- Assigned task -
Using the passage on initializing static fields in Java, answer these short questions.
1. Which book does the passage name as a source of more information?
2. In what order are static blocks called?
3. According to the comment in Example 2, what value will be printed?

======== Extract to read ========

For more info on this see the book "Effective Java".
So you have a static field (it's also called "class variable" because it belongs to the class rather than to an instance of the class; in other words it's associated with the class rather than with any object) and you want to initialize it. So if you do NOT want to create an instance of this class and you want to manipulate this static field, you can do it in three ways:
1- Just initialize it when you declare the variable:
static int x = 3;
2- Have a static initializing block:
static int x;
static {
x=3;
}
3- Have a class method (static method) that accesses the class variable and initializes it:
this is the alternative to the above static block; you can write a private static method:
public static int x=initializeX();
private static int initializeX(){
return 3;
}
Now why would you use static initializing block instead of static methods?
It's really up to what you need in your program. But you have to know that static initializing block is called once and the only advantage of the class method is that they can be reused later if you need to reinitialize the class variable.
let's say you have a complex array in your program. You initialize it (using for loop for example) and then the values in this array will change throughout the program but then at some point you want to reinitialize it (go back to the initial value). In this case you can call the private static method. In case you do not need in your program to reinitialize the values, you can just use the static block and no need for a static method since you're not gonna use it later in the program.
Note: the static blocks are called in the order they appear in the code.
Example 1:
class A{
public static int a =f();
// this is a static method
private static int f(){
return 3;
}
// this is a static block
static {
a=5;
}
public static void main(String args[]) {
// As I mentioned, you do not need to create an instance of the class to use the class variable
System.out.print(A.a); // this will print 5
}
}
Example 2:
class A{
static {
a=5;
}
public static int a =f();
private static int f(){
return 3;
}
public static void main(String args[]) {
System.out.print(A.a); // this will print 3
}
}
If your static variables need to be set at runtime then a static {...} block is very helpful.
For example, if you need to set the static member to a value which is stored in a config file or database.

======== Provided records ========

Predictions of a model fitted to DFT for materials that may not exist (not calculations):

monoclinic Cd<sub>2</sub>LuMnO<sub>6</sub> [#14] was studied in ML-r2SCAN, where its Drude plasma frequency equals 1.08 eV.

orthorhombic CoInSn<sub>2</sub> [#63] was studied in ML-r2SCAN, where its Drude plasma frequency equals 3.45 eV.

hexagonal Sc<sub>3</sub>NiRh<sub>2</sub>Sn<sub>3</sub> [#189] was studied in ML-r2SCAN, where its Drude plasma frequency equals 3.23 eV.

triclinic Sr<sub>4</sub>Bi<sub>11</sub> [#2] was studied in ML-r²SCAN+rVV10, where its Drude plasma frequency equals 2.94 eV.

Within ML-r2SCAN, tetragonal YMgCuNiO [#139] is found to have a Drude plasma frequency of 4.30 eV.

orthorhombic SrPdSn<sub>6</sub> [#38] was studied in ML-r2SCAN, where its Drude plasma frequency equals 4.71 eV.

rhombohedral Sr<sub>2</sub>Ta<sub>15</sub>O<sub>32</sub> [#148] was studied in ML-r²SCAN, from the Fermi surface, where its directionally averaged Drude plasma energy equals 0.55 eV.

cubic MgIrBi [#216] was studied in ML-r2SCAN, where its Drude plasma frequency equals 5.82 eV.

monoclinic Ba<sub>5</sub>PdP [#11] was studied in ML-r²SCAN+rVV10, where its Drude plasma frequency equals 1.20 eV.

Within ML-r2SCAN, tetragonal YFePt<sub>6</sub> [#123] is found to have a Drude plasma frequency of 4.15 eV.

========

- Exercise output -
1. "Effective Java".
2. In the order they appear in the code.
3. 3.